## Your objective
Once the line holding "A: The hole barrier is 4.618 eV." is found in the listing below, write it out and each later line exactly, up to and including the one holding "give for Mn<sub>3</sub>Co/amorphous".

◆ ◆ ◆ ◆ ◆ ◆ ◆

Compound	Space group	System	experiment	Method	Result
tetragonal Ba2HfZrO6 (barium hafnium zirconium oxide)	P4/mmm, no. 123	-	-	DFT (PBEsol)	low-frequency dielectric constant 53.7
trigonal AuSbAsBr	P3m1, no. 156	at a pressure of 2 GPa	-	DFT (LDA)	electronic density of states near the Fermi level (within about 0.4 eV) 0.475 states/eV per atom
1T-NbSe2	-	(0001) biaxial strain, ε∥ = -1.5%, ε⊥ = 0	-	r2SCAN+rVV10	lowest zone-center optical phonon frequency (negative if imaginary) 153.7 cm^-1
trigonal intermetallic Pt2Ga3	P-3m1, no. 164	-	-	MACE-MPA-0 (machine-learned potential)	formation energy -0.62 eV/atom
Ru7B3	P63mc	+1% biaxial strain in the (10-10) plane	-	PET-MAD-S 1.6 (machine-learned potential)	energy relative to the unstrained structure 2.764 meV per atom; average in-plane stress (σxx + σyy)/2 (tensile > 0) 3.900 GPa
TiSi7C8	P3m1	-1.5% biaxial strain in the (0001) plane	-	GFN1-xTB (tight binding)	V/N 11.0 Å^3/atom
VS2 (vanadium sulfide)	-	isolated sheet, in-plane εxx = εyy = +0.8%	-	DFT (PBEsol)	calculated VBM–CBM gap 0.00 eV
4H-SiC	P63mc, no. 186	uniaxial [11-20] strain of +1%	-	MACE-MPA-0 (machine-learned potential)	lowest zone-center optical phonon frequency (negative if imaginary) 186.0 cm^-1
rhombohedral Ta2NbN3 (tantalum niobium nitride)	R32, no. 155	+0.8% (10-10) biaxial strain	-	SevenNet-l3i5 (machine-learned potential)	lowest zone-center optical phonon frequency (negative if imaginary) 146.7 cm^-1
orthorhombic Si2N2O	Cmc21, no. 36	-	volume 11.81 Å³/atom (diffraction)	MACE-MPA-0 (machine-learned potential)	V/N 12.2 Å^3/atom
orthorhombic Ag8Cs2Te3Se3	Pmm2, no. 25	-	-	DFT (PBEsol)	lattice parameter a 4.384 Å; unit cell dimension b 10.76 Å; lattice constant c 8.854 Å; ρ 6.955 g cm⁻³; average nearest-neighbor distance ⟨dNN⟩ 2.806 Å
hexagonal Cu3Ca3SbPAs	P-6, no. 174	-	-	DFT (LDA)	calculated VBM–CBM gap 0.00 eV
tetragonal intermetallic MoAl2	I4/mmm, no. 139	-	-	DFT (PBEsol)	lowest zone-center optical phonon frequency (negative if imaginary) 246.8 cm^-1
tetragonal InTe (indium telluride)	I4/mcm, no. 140	+2% (001) biaxial strain	-	DFT (LDA)	energy relative to the unstrained structure 3.487 meV per atom; average in-plane stress (σxx + σyy)/2 (tensile > 0) 0.925 GPa
2H-MoTe2	-	at a pressure of 0.5 GPa	MoTe2 (P63/mmc) at ambient pressure: volume 24.96 Å³/atom (diffraction)	DFT (LDA)	V/N 23.9 Å^3/atom
hexagonal Ru3AgS3 (ruthenium silver sulfide)	P63/m, no. 176	-	-	DFT (LDA)	V/N 15.3 Å^3/atom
compound, symmetry, case, method, remark, result, observed
Ca1 Mn1 Zn2, "P4/nmm, #129", "(100)-oriented surface, film 6.1 angstroms in thickness", GGA-PBEsol, -, workfunction 3.34 eV, -
PbSiGe6, Amm2, -, GFN1-xTB (tight binding), -, "electronic DOS in a window of about ±0.4 eV centered on the Fermi energy 0.122 states/eV per atom; isotropic shear modulus μ (Hill approximation) 26.25 GPa; E_Hill 68.50 GPa; maximum phonon frequency at Γ (simulation cell) 251.9 cm^-1; Poisson's ratio from the Hill-averaged bulk and shear moduli 0.304; speed of sound (longitudinal, polycrystalline) 4.179 km s⁻¹", -
Ag1 In1 Mg6, "P4/mmm, #123", "Mg-site Mn (next to 4 In and 8 Mg), 1 in every 24 substituted", r²SCAN, doubtful: it includes the strain energy of another functional's geometry, substitution energy 0.28 eV, -
Hf1 Nb2 O8 Zr1, "I-42m, #121", -, GGA-PBEsol, -, alloy formation enthalpy from the P-4m2 parent compounds ZrNbO4 and HfNbO4 0.069 meV atom⁻¹, -
Bi2 S3 Sb2 Se1 Te2, "Cm, #8", -, SCAN, -, calculated E_g (direct) 0.572 eV, -
beta-GaS, "P63/mmc, #194", "(0001) biaxial strain, ε_∥ = -2.25%", r2SCAN+D3(BJ), -, calculated widest gap in the density of states around E_F 2.018 eV; calculated energy gap between occupied and unoccupied states 2.018 eV, "unstrained GaS (beta polytype, hexagonal, P63/mmc): band gap 2.59 eV (77 K)"
Co2 Ni2 Pt1, "R3m, #160", "(11-20)-oriented surface, film 5.1 angstroms in thickness", GGA-PBE, -, net spin moment 1.07 μB/atom, -
Ag2 Cu1 Sn1, "P21/m, #11", "(010)-oriented surface, film 4.5 angstroms in thickness", DFT-LDA, -, electronic DOS in a window of about ±0.2 eV centered on the Fermi energy 0.510 states/eV per atom, -
monoclinic GaAlO3, C2/m, -, DFT-LDA, -, volume per atom 9.8 Å³/atom, -
Pt3 S2 Se4, "Cm, #8", "(010)-oriented surface, film 7.4 angstroms in thickness", DFT-LDA, -, calculated energy band gap 0.00 eV, -
BN, P-6m2, "sheet, 3 layers", DFT-LDA, -, electron affinity 1.73 eV, "BN (cubic, F-43m): electron affinity -0.3 eV"
Cu2AlBSe4, I-4, -, DFT-LDA, -, volume per atom 18.4 Å³/atom, -
As2 Ge3 P4 Si3, "Cm, #8", "2D form, layer count 1", HSE06@PBE, doubtful, electron affinity 3.58 eV, -
Se1 Te1 Zn2, "P3m1, #156", "neutral Te-site vacancy (site 2 of 2), 32-atom simulation cell", GGA-PBE, -, average outward displacement of the defect's nearest neighbors -0.088 angstrom; maximum host-atom displacement Δr_max 1.202 angstrom, -
NbW2Mo3, Cmm2, "(010) surface, 9.0 Å film", r²SCAN, doubtful: it includes the strain energy of another functional's geometry, surface energy 3.09 J/m2, -
Mo5 W2, "C2/m, #12", "(100)-oriented surface, film 9.4 angstroms in thickness", GGA-PBEsol, -, workfunction 4.15 eV, -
DFT results

1. tetragonal Ni9InAl2 in P4/mmm: DFT-r2SCAN plasma frequency 4.03 eV, rms Fermi velocity 3.62 ×10⁵ m/s, resistivity times mean free path 13.0 ×10⁻¹⁶ Ω m², lowest plasma frequency 3.70 eV, highest plasma frequency 4.19 eV, resistivity times mean free path along best axis 12.1 ×10⁻¹⁶ Ω m²
2. Sr2Rh2Al in C2/c: DFT-r2SCAN plasma frequency 3.17 eV, rms Fermi velocity 4.74 ×10⁵ m/s, resistivity times mean free path 24.5 ×10⁻¹⁶ Ω m², lowest plasma frequency 2.95 eV, highest plasma frequency 3.53 eV, resistivity times mean free path along best axis 20.6 ×10⁻¹⁶ Ω m²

First-principles data

formula  space group  method  atomic volume [Å³/atom]
orthorhombic VCoO3  No. 63  hybrid DFT (HSE06)  14.0
Mg2AuNi  P4/mmm  DFT (r2SCAN)  15.6
hexagonal VTaCN  No. 186  AM05  9.9
orthorhombic Al4P2AsSb  No. 38  GFN1-xTB (tight binding)  22.2
trigonal bismuth oxysulfide (Bi2O2S)  No. 164  DFT (r2SCAN)  18.5
rhombohedral Ge7STe6  No. 166  DFT (PBEsol)  24.7
hexagonal NiNbGe  No. 186  DFT (PBEsol)  14.1
tetragonal Ru2GeZn  No. 123  optB86b-vdW  13.6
Computed values

Re5Tc2CN2 (P-6m2) (rich: C) was studied in r²SCAN, where its γ (most stable face and termination, C-rich limit) equals 1.54 J m-2 and its electron work function for the energetically most favorable surface orientation and termination in the carbon-rich limit equals 5.82 eV.
Within r²SCAN, Nb4AlC2 (Cmcm) is found to have a γ (most stable face and termination, C-rich limit) of 2.17 J m-2 and an electron work function for the energetically most favorable surface orientation and termination in the carbon-rich limit of 4.27 eV.
Within r²SCAN, Ta4Mo3PtC6 (P-6m2, no. 187) (rich: C) is found to have a γ (most stable face and termination, C-rich limit) of 1.85 J m-2 and an electron work function for the energetically most favorable surface orientation and termination in the carbon-rich limit of 4.59 eV.
Ta6B4C5 (C2/m, no. 12) (rich: C) was studied in r²SCAN, where its γ (most stable face and termination, C-rich limit) equals 1.57 J m-2 and its electron work function for the energetically most favorable surface orientation and termination in the carbon-rich limit equals 6.14 eV.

DFT results

Within DFT-r2SCAN, hexagonal SnPt2Gd (P63/mmc) is found to have a real part of the dielectric function at 633 nm of -2.0 and an imaginary part of the dielectric constant at a wavelength of 633 nm of 10.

First-principles data

According to DFT (r2SCAN), ScTi7Al24 (P4/mmm) has a magnetic moment of 0.00 Bohr magnetons per atom.

According to hybrid DFT (HSE06), orthorhombic CuCdAlTe3 (#20) has a magnetic moment of 0.00 Bohr magnetons per atom.

According to DFT (r2SCAN), monoclinic LiGeTaO5 (#14) has a magnetic moment of 0.00 Bohr magnetons per atom.

According to r²SCANh, PbZn7Ga16Ge8N32 (I-42m) has a magnetic moment of 0.00 Bohr magnetons per atom.

At the r²SCAN+rVV10 level, orthorhombic Ta6W5Ir (#71) shows a magnetic moment of 0.00 Bohr magnetons per atom.

According to DFT (r2SCAN), triclinic Sr7MgAl16Si16O64 (#1) has a magnetic moment of 0.00 Bohr magnetons per atom.

According to DFT (r2SCAN), tetragonal LiAg14In (#139) has a magnetic moment of 0.00 Bohr magnetons per atom.

At the r²SCAN+D4 level, Zr2PTe2 (R-3m) shows a magnetic moment of 0.00 Bohr magnetons per atom.

According to DFT (r2SCAN), rhombohedral Ti2AsTe2 (#166) has a magnetic moment of 0.00 Bohr magnetons per atom.

According to r²SCANh, Al6C3N2 (R-3m) has a magnetic moment of 0.00 Bohr magnetons per atom.

According to DFT (r2SCAN), HfCoP (Pnma) has a magnetic moment of 0.00 Bohr magnetons per atom.

According to r²SCAN+D4, monoclinic LiC6O5N2H5 (#11) has a magnetic moment of 0.00 Bohr magnetons per atom.

According to DFT (r2SCAN), Sr3MnRuO7 (I4mm) (remark: the magnetic order is undecided) has a magnetic moment of 0.00 Bohr magnetons per atom.

At the r²SCAN+U level, orthorhombic Cr5O12 (#60) shows a magnetic moment of 0.00 Bohr magnetons per atom.

At the DFT (r2SCAN) level, orthorhombic Nb7Si8O28(AsO4) (#42) (remark: the magnetic order is undecided) shows a magnetic moment of 0.04 Bohr magnetons per atom.

According to r²SCAN+rVV10, hexagonal Bi3OSe3 (#176) has a magnetic moment of 0.00 Bohr magnetons per atom.

At the r²SCAN+rVV10 level, orthorhombic AgMgGaSe3 (#20) shows a magnetic moment of 0.00 Bohr magnetons per atom.

At the r²SCAN+rVV10 level, K2LiAlP2 (Ibam) shows a magnetic moment of 0.00 Bohr magnetons per atom.

At the r²SCAN+rVV10 level, Cu16Mg7MnSn8Te32 (I-42m) (remark: the magnetic order is undecided) shows a magnetic moment of 0.08 Bohr magnetons per atom.

At the DFT (PBEsol) level, hexagonal LaRu3B2 (#191) shows a magnetic moment of 0.00 Bohr magnetons per atom.

According to hybrid DFT (HSE06), delafossite CuGaO2 has a magnetic moment of 0.00 Bohr magnetons per atom.

According to DFT (r2SCAN), In3SbSe2 (Immm) has a magnetic moment of 0.00 Bohr magnetons per atom.

At the DFT (r2SCAN) level, monoclinic Cu6Al5 (#8) shows a magnetic moment of 0.00 Bohr magnetons per atom.

At the r²SCAN+rVV10 level, 3R-MoS2 (#160) shows a magnetic moment of 0.00 Bohr magnetons per atom.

Simulation summary

[DFT-r2SCAN] trigonal silver fulminate (AgNCO), Hg-on-Ag substitution (Hg(Ag)), 1 in 6: cell parameter along the c axis = 5.718 angstrom, mean dopant-site bond length (CN = 2) = 2.798 angstrom, change in average atomic volume = -0.377 %
[DFT-HSE06] InGaS₃ (space group P6₁), Ir-on-In substitution (Ir(In)), 1 in 6: cell parameter along the c axis = 17.97 angstrom, mean dopant-site bond length (CN = 5) = 2.341 angstrom, change in average atomic volume = -1.279 %
[DFT-r2SCAN] Pd₂Si (space group P31m), Bi-on-Pd substitution (Bi(Pd)) (4-fold site), 1 in 18: cell parameter along the c axis = 3.481 angstrom, mean dopant-site bond length (CN = 4) = 2.836 angstrom, change in average atomic volume = 6.020 %
[DFT-r2SCAN] Cd4MnS4Se (space group I-4), P substituting for S, 25% P: cell parameter along the c axis = 5.822 angstrom, mean dopant-site bond length (CN = 4) = 2.473 angstrom, change in average atomic volume = -1.321 %
[DFT-r2SCAN] tetragonal BaMoO₄, Pb-on-Mo substitution (Pb(Mo)), 1 in 4: cell parameter along the c axis = 12.69 angstrom, mean dopant-site bond length (CN = 4) = 2.101 angstrom, change in average atomic volume = 3.304 %
[DFT-r2SCAN] BaSb2B2O7 (space group R32), Zn substituting for B, 1 in 6: cell parameter along the c axis = 22.57 angstrom, mean dopant-site bond length (CN = 4) = 1.927 angstrom, change in average atomic volume = 2.519 %
[DFT-HSE06] α-quartz SiO₂ (space group P3₂21), Be-on-Si substitution (Be(Si)), 1 in 9: cell parameter along the c axis = 5.375 angstrom, mean dopant-site bond length (CN = 4) = 1.584 angstrom, change in average atomic volume = 2.569 %
[DFT-r2SCAN] Ga₂SbBi (space group P-4m2), Sn-on-Bi substitution (Sn(Bi)), 1 in 8 (remark: doubtful): cell parameter along the c axis = 6.281 angstrom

Simulation summary

Q: What does r2SCAN with HSE06 band edges give for crystalline MoTiN<sub>2</sub>/amorphous zirconia, with 2 interfacial O atoms per nm² (remark: a learned potential made the glass; doubtful)?
A: The hole barrier is 3.778 eV.

Task: estimate the r2SCAN with HSE06 band edges result for crystalline Cu<sub>3</sub>W/amorphous hafnium oxide, with 4.5 interfacial O atoms per nm² (remark: a learned potential made the glass; doubtful).
Answer: hole barrier 3.242 eV

Task: estimate the r2SCAN with HSE06 band edges result for crystalline MoAlN2 on amorphous HfO2 with 7 O/nm² between them (remark: a learned potential made the glass; doubtful).
Answer: hole barrier 4.097 eV

Q: What does r2SCAN with HSE06 band edges give for crystalline Ag3Re on amorphous HfO2 with 2 O/nm² between them (remark: a learned potential made the glass; doubtful)?
A: The hole barrier is 3.294 eV.

Q: What does r2SCAN with HSE06 band edges give for crystalline Mo<sub>3</sub>NbC<sub>4</sub>/amorphous zirconia (remark: a learned potential made the glass; doubtful)?
A: The hole barrier is 3.745 eV.

Q: What does r2SCAN with HSE06 band edges give for V on amorphous HfSiO4 (remark: a learned potential made the glass; doubtful)?
A: The hole barrier is 4.618 eV.

Q: What does r2SCAN with HSE06 band edges give for Al3Ta on amorphous ZrO2 (remark: a learned potential made the glass; doubtful)?
A: The hole barrier is 4.261 eV.

Q: What does r2SCAN with HSE06 band edges give for MoTi on amorphous HfO2 (remark: a learned potential made the glass; doubtful)?
A: The hole barrier is 4.183 eV.

Q: What does r2SCAN with HSE06 band edges give for Al<sub>3</sub>Mg/amorphous hafnium oxide (remark: a learned potential made the glass; doubtful)?
A: The hole barrier is 4.479 eV.

Q: What does r2SCAN with HSE06 band edges give for Mn<sub>3</sub>Co/amorphous alumina (remark: a learned potential made the glass; doubtful)?
A: The hole barrier is 4.033 eV.

Q: What does r2SCAN with HSE06 band edges give for crystalline yttrium/amorphous hafnium oxide, with 7 interfacial O atoms per nm² (remark: a learned potential made the glass; doubtful)?
A: The hole barrier is 4.71 eV.

Q: What does r2SCAN with HSE06 band edges give for largely disordered Zr<sub>3</sub>Rh/amorphous alumina (remark: a learned potential made the glass; doubtful)?
A: The hole barrier is 4.655 eV.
First-principles data

According to r2SCAN meta-GGA, AgCa$_3$Ge$_3$ [C2/m, monoclinic] has an average volume of calcium atoms by Bader partitioning of 14.9 Å3, an average volume of silver atoms by Bader partitioning of 24.8 Å3 and an average volume of germanium atoms by Bader partitioning of 31.5 Å3. At the r2SCAN meta-GGA level, AgTeF6 [P-31c] shows an average volume of silver atoms by Bader partitioning of 19.0 Å3, an average volume of tellurium atoms by Bader partitioning of 11.0 Å3 and an average volume of fluorine atoms by Bader partitioning of 16.7 Å3.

DFT results

r2SCAN+rVV10 run on clean β-Si3N4(0001) surface, surface N atom (bonded to H and 2 Si; 0.3 Å below the adsorbate-free surface's top heavy atom) beside reacted HF (split into F (on Si) and H (on N)), coverage 0.67 per nm² (remark: the surface is metastable, as it has a lower form; other products may be lower) finished: r(N-H) = 1.01 Å, distance from N to its nearest bonded Si neighbour = 1.70 Å, longest N–Si bond = 1.72 Å
r2SCAN+rVV10 run on dried amorphous SiO2 surface with strained, exposed Si and a free OH density of 1.4 nm⁻², N atom (bonded to 3 H, and to Si of the surface) of intact adsorbed NH3, coverage 0.69 per nm² (remark: one small patch, and a learned potential made the glass; the surface is metastable, as it has a lower form) finished: r(N-H) = 1.02 Å, r(N_ads–Si_surf) = 1.90 Å, height z (z = 0 at the top heavy atom of the adsorbate-free surface) = 0.2 Å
Computed values

Compound; Symmetry; Functional; E_f [eV per atom]
At4 Ta1; C2/m; r²SCAN+D3(BJ); -0.56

Formula; Symmetry; System; Method; Remark; Mean electron effective mass [electron masses]
ScSbSe2Te; R3m; under uniaxial strain of +2.25% in the [1-100] direction; PBE+D3(BJ); doubtful; 0.58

Calculated properties

crystal & symmetry & system & functional & remark & per-atom excess energy E_exc vs. bulk (0 K) [eV per atom] & (E − E_bulk)/A at 0 K (A the nominal surface area) [J/m²] \\
\hline
metallic rhodium (Rh) & Fm-3m & isolated [110] nanowire with a diameter of 0.81 nm, made, 10 atoms in one repeat length & PBEsol on rescaled r2SCAN geometries & not checked against measurements & 1.227 & 2.92 \\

◆ ◆ ◆ ◆ ◆ ◆ ◆

## Answer section
A: The hole barrier is 4.618 eV.

Q: What does r2SCAN with HSE06 band edges give for Al3Ta on amorphous ZrO2 (remark: a learned potential made the glass; doubtful)?
A: The hole barrier is 4.261 eV.

Q: What does r2SCAN with HSE06 band edges give for MoTi on amorphous HfO2 (remark: a learned potential made the glass; doubtful)?
A: The hole barrier is 4.183 eV.

Q: What does r2SCAN with HSE06 band edges give for Al<sub>3</sub>Mg/amorphous hafnium oxide (remark: a learned potential made the glass; doubtful)?
A: The hole barrier is 4.479 eV.

Q: What does r2SCAN with HSE06 band edges give for Mn<sub>3</sub>Co/amorphous alumina (remark: a learned potential made the glass; doubtful)?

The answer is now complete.